I used to read business stuff. Fortune, Harvard Business Review, BusinessWeek, management books. I gave up on that habit a few years back.
Last night, however, I saw a picture from by friend Shashi Bellamkonda. It showed several magazine covers, including the latest Harvard Business Review. On the cover, a picture of Peter Drucker.
I looked online for the issue.
In this post about the issue, Ellen Peebles reports on a conversation by business executives in celebration what would be Drucker’s 100th birthday. The leaders discussed four functions of a CEO. After discussing each function, the facilitator asked a Drucker-inspired question: “What will you differently on Monday?”
The question slapped me. I’ve taught a couple times this weekend. I’ve written. I’ve talked with Nancy. I’ve slept. I’ve seen a movie that made me cry and at least one TV show that did, too.
In this middle of all that direction and emotion and clarification and resolve, I desperately need that question. What will I do differently?
Notice, by the way, that this isn’t necessarily a question about my todo list. The question is not just about what I will do. There are many things that are on the list because they belong there. They are part of my responsibility, my calling, my life.
However, as I look at what I am doing, how will I do it differently?
How will I respond to challenges to love, care, balance, simplify, focus, listen, go, stay? How will I take the Monday that has been handed me this week and live it differently? What, exactly (precisely, intentionally, concretely, specifically), will I do differently today?
Or won’t anything I heard or said matter?
(It can, by the way. Matter, I mean. It’s up to me to remember (and you, too).)
Thanks for this. It’s so much easier to be moved and affected than to translate that experience into the next series of actions we will send out into the world.
Lately, I’ve started a “love list project” on my blog. The point is not just to keep track of what I love–those moments that make me feel like the full person I was created to be–but to also ask myself what it is about those moments, and what I can do differently to get more of those moments in my life. Pushing myself to take those extra steps has been so rewarding.
Thank you for this. I hope to do many things differently always but sometimes find it hard. I think being aware and trying have to count for something right?
Great post. Much more than a to-do list.

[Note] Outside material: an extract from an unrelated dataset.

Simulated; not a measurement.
{"formula": "Cu2ZnSiSe2S2", "space_group": "C2", "property": "point defect", "of": {"defect": "F on Se's site"}, "method": {"name": "HSE06 supercell at one k-point, with the atoms held where r²SCAN left them after a search in PBEsol, and corrected for its size", "program": "VASP 6.6.1, with our DFT code for the band gap and the permittivities, and pydefect 0.10.1 for the correction"}, "notes": ["Charges from +1 to −1 were calculated, in a supercell of 48 atoms whose images lie 10.1 Å apart. There, at one mean-value k-point, away from Γ, VASP relaxed eleven defect structures with PBEsol, and then, with r²SCAN, the best at each charge that the defect held. A relaxation stops, often at its first step in the second functional, once it is predicted to gain under 4 meV more in the first or 8 meV in the second, and that gain is counted. One that runs out of steps may have up to 50 meV left. The size correction (after Kumagai and Oba) uses a static permittivity of 9.2 to 10.2 by axis.", "Only the nearest neighbours are listed, so longer bonds may be left out.", "The remaining notes are on the crystal's structure and ground state.", "r²SCAN puts Cu's and Ag's filled d levels too high, so such a compound's gap is typically 0.6 to 1.1 eV too narrow, and can close."], "values": {"host_band_gap_eV": 2.06, "stable_charges": [1, -1], "transition_levels": [{"charges": "+1/-1", "above_valence_band_eV": 1.71, "below_conduction_band_eV": 0.35}]}, "structure": {"cell": {"a": 12.006, "b": 5.363, "c": 5.373, "beta": 116.04}, "sites": [["Cu", "4c", 0.2502, 0, 0.2811], ["Zn", "2a", 0, 0.4911, 0], ["Si", "2b", 0, 0.0148, 0.5], ["Se", "4c", 0.1277, 0.7682, 0.8631], ["S", "4c", 0.1204, 0.2381, 0.3859]], "relaxed_in": "r²SCAN", "starting_structure": "a calculated one from the Open Quantum Materials Database"}, "ground_state": {"method": "r²SCAN", "program": "our DFT code", "energy_above_hull_meV_per_atom": 10, "magnetic_order": "none"}, "notes_on_the_results": {"notes": ["VASP then ran HSE06 on three of the defect's structures and on the perfect cell, with the atoms held. Those are the states that were stable in r²SCAN or might become so, and the hybrid hasn't tested any other charge. The valence-band top is the perfect cell's highest level, moved by r²SCAN's step from its k-point to the true top, and the gap of 2.1 eV is HSE06's by our DFT code.", "As the Fermi level rises through the gap, the defect's charge goes from +1 to −1. (+1/−1) lies 1.71 eV above the valence-band top and 0.35 eV below the conduction-band bottom. It takes more than one electron at once (negative U), and there the charge 0 lies 0.32 eV higher by a hydrogen-like estimate.", "Counting from the valence-band top, the study from r²SCAN's energies, in the same gap, has (+1/−1) at 1.63 eV.", "At a charge of +1, it has 1 Si at 1.62 Å, where Se had 1 Si at 2.30 Å, 2 Cu at 2.42 Å and 1 Zn at 2.47 Å (of which 2 Cu are now 3.32 to 3.37 Å away and 1 Zn is now 3.26 Å away), and lies 0.8 Å off the site. At a charge of −1, it has 1 Zn at 1.93 Å and 2 Cu at 2.21 to 2.33 Å, where Se had 1 Si at 2.30 Å, 2 Cu at 2.42 Å and 1 Zn at 2.47 Å (of which 1 Si is now 2.96 Å away), and lies 1.0 Å off the site."], "on_the_method": {"known_error": "Twenty donors' levels were 0.13 eV from measured ones on average, but the eight deeper than 0.1 eV were 0.3 off and the worst 1.2."}}, "run_times": {"this_property": ["Our DFT code, r²SCAN single point (8 atoms, 60 k-points): 18 s on 4 vCPUs (AMD EPYC 7R13).", "Our DFT code, HSE06 single point with band energies (8 atoms, 5×5×5 k-mesh, bands at 2 k-points): 68 s on 16 vCPUs (AMD EPYC).", "Our DFT code, r²SCAN single point with band energies (8 atoms, 128 k-points, bands at 4 k-points): 18 s on 4 vCPUs (Intel Xeon 6975P-C).", "Our DFT code, r²SCAN DFPT Γ-point phonons, permittivity and Born charges with their ground state (8 atoms, 128 k-points, further k-points of its own for the field's response): 6 s on one H100 GPU.", "pydefect, finite-size charge corrections, 15 runs: 2 to 3 s each on 4 vCPUs, summing to 31 s.", "Its runs, timed or not, include those on the perfect crystal, and the semilocal search for the defect's structures."]}}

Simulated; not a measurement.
{"formula": "Nb9WO25", "space_group": "C2", "property": "orbital make-up of the electronic states", "method": {"name": "r²SCAN+U (U = 3 eV on W), with Löwdin's projections of the states", "program": "our DFT code", "known_error": "In our tests on eleven compounds of Cr to Ni, VASP's U, which acts on other orbitals than our DFT code's, gave the d states 1 to 9 points more of the valence edge, in one made the lowest empty state another band's, and moved the d states' centre up by up to 0.4 eV and the anion's p down by up to 0.6 in the five where those were compared, while another choice of orbitals often changes a share by 10 to 60% of itself."}, "notes": ["Our DFT code projects the states on free atoms' orbitals, made orthogonal by Löwdin's method, and our own script averages over energy, so counts and shares are approximate.", "A shell's centre is the mean energy of the middle 80% of its filled states, over all its element's atoms, and its marks are the means around their 10% and 90% points. Its count includes its share of the bonds, so a formally empty shell has one too.", "What a shell has below the lowest energy that is counted, as in the 2s bands of N, O and F, is left out, so its count can be short.", "Energies are from the Fermi level, and states are counted down to −12 eV. A shell may have gaps between its marks, so its centre is a mean and needn't be a level. Weight in a distant band can pull a mark far out, and the centre too.", "The U lowers the filled states of the shell that it acts on and raises the empty ones, so these figures depend on its size.", "Densities of states are of both spins, and are converged to about 5%, except beside narrow peaks and in dips. Those at the Fermi level are averaged over about 0.1 eV, so beside a steep edge they take in its tail.", "The rest of the states lies in shells that aren't named, such as most elements' outer s, or in no orbital, as between the atoms. Most metals' empty p shells aren't projected on, so their neighbours' counts and shares take in part of that weight.", "These states are calculated without spin–orbit coupling, which would split W 5d.", "The remaining notes are on the crystal's structure and ground state.", "r²SCAN+U can choose the wrong magnetic order, or give one to a crystal that really has none."], "caution": "The crystal's structure or ground state is in some doubt; see the notes after the results.", "values": {"filled_shells": {"Nb 4d": {"electrons_per_atom": 2.5, "centre_eV": -6.29, "lower_mark_eV": -7.9, "upper_mark_eV": -3.8}, "W 5d": {"electrons_per_atom": 3.1, "centre_eV": -6.77, "lower_mark_eV": -7.9, "upper_mark_eV": -4.9}, "O 2p": {"electrons_per_atom": 4.8, "centre_eV": -5.13, "lower_mark_eV": -7.5, "upper_mark_eV": -3.4}}, "states_at_the_fermi_level_per_eV_per_atom": 0.14, "mean_states_per_eV_per_atom_in_ranges_from_the_fermi_level": {"−1.5 to 0 eV": 0.019, "−0.3 to 0 eV": 0.095, "0 to 0.3 eV": 0.12, "0 to 1.5 eV": 0.28}, "shares_at_the_fermi_level_percent": {"Nb 4d": 94, "O 2p": 5, "W 5d": 1, "the rest": 1}, "states_at_the_fermi_level_per_eV_per_atom_of_its_element": {"Nb 4d": 0.53, "W 5d": 0.034, "O 2p": 0.009}}, "structure": {"cell": {"a": 22.495, "b": 3.821, "c": 15.907, "beta": 135}, "sites": [["Nb", "2a", 0, 0, 0], ["Nb", "4c", 0.0968, 0.9741, 0.3178], ["Nb", "4c", 0.1243, 0.9631, 0.8076], ["Nb", "4c", 0.1833, 0.4779, 0.559], ["Nb", "4c", 0.2209, 0.9673, 0.1242], ["W", "2b", 0, 0.2204, 0.5], ["O", "2a", 0, 0.4793, 0], ["O", "4c", 0.0157, 0.97, 0.7371], ["O", "4c", 0.0498, 0.9763, 0.1672], ["O", "4c", 0.0573, 0.4738, 0.4832], ["O", "4c", 0.0741, 0.9672, 0.6314], ["O", "4c", 0.1111, 0.4737, 0.3633], ["O", "4c", 0.1173, 0.9721, 0.0675], ["O", "4c", 0.1486, 0.4666, 0.8076], ["O", "4c", 0.159, 0.9744, 0.5104], ["O", "4c", 0.1769, 0.9675, 0.9639], ["O", "4c", 0.213, 0.973, 0.3899], ["O", "4c", 0.2214, 0.4705, 0.7057], ["O", "4c", 0.2479, 0.9675, 0.859]], "relaxed_in": "r²SCAN+U (U = 3 eV on W)", "starting_structure": "a guess, made by putting other elements into another crystal's structure, and relaxing or resizing it with learned potentials"}, "ground_state": {"method": "r²SCAN+U", "program": "our DFT code", "energy_above_hull_meV_per_atom": 0, "magnetic_order": "ferromagnetic"}, "notes_on_the_results": {"notes": ["Within 1.5 eV of the Fermi level the density of states, per eV and atom and averaged over about 0.1 eV, is highest (0.63) at +1.45 eV. Unaveraged, it is under 0.002, as in a gap or a very light band, from about −2.82 to −0.17 eV.", "The remaining notes are on the crystal's structure and ground state.", "The lowest calculated mixture of competing phases rests on the fitted energy of W, with which that metal's compounds are usually off by 0.1 eV for each of its atoms, and seldom by over 0.3. Alloys and other metal-rich compounds of W are left out in r²SCAN+U, and one of them might lower the mixture.", "The ground state's Fermi level lies about 0.2 eV above a gap of about 2.7 eV, with 1 electron between them for every 35 atoms. A functional without exact exchange, or a high symmetry, can spread out a carrier that the real crystal traps.", "The crystal comes out as a metal with its U, which suits insulators: a U favours moments, and an order of charges or orbitals that would open a gap can be missed."]}, "run_times": {"this_property": ["Our DFT code, r²SCAN+U single point with density of states (35 atoms, 10×10×10 k-mesh, 18×18×18 k-mesh for the density of states, spin-polarised): 86 min on 32 vCPUs (Intel Xeon)."]}}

Life change is a hard thing – but possible.
Maybe we can think about what small step we can take tomorrow to do things differently… a way to make it possible and not theoretical.
ah, Kristin, but you do work at this in more than your series. You need to know that your post at halfway today, about New York, is having that call to action effect for me.
Indeed, Kathryn. Intention and effort themselves are part of doing things differently. But as I read your comment, I’m reminded that sometimes it isn’t doing many things differently. It is doing one thing differently and sticking with that.
and Paul, you are right.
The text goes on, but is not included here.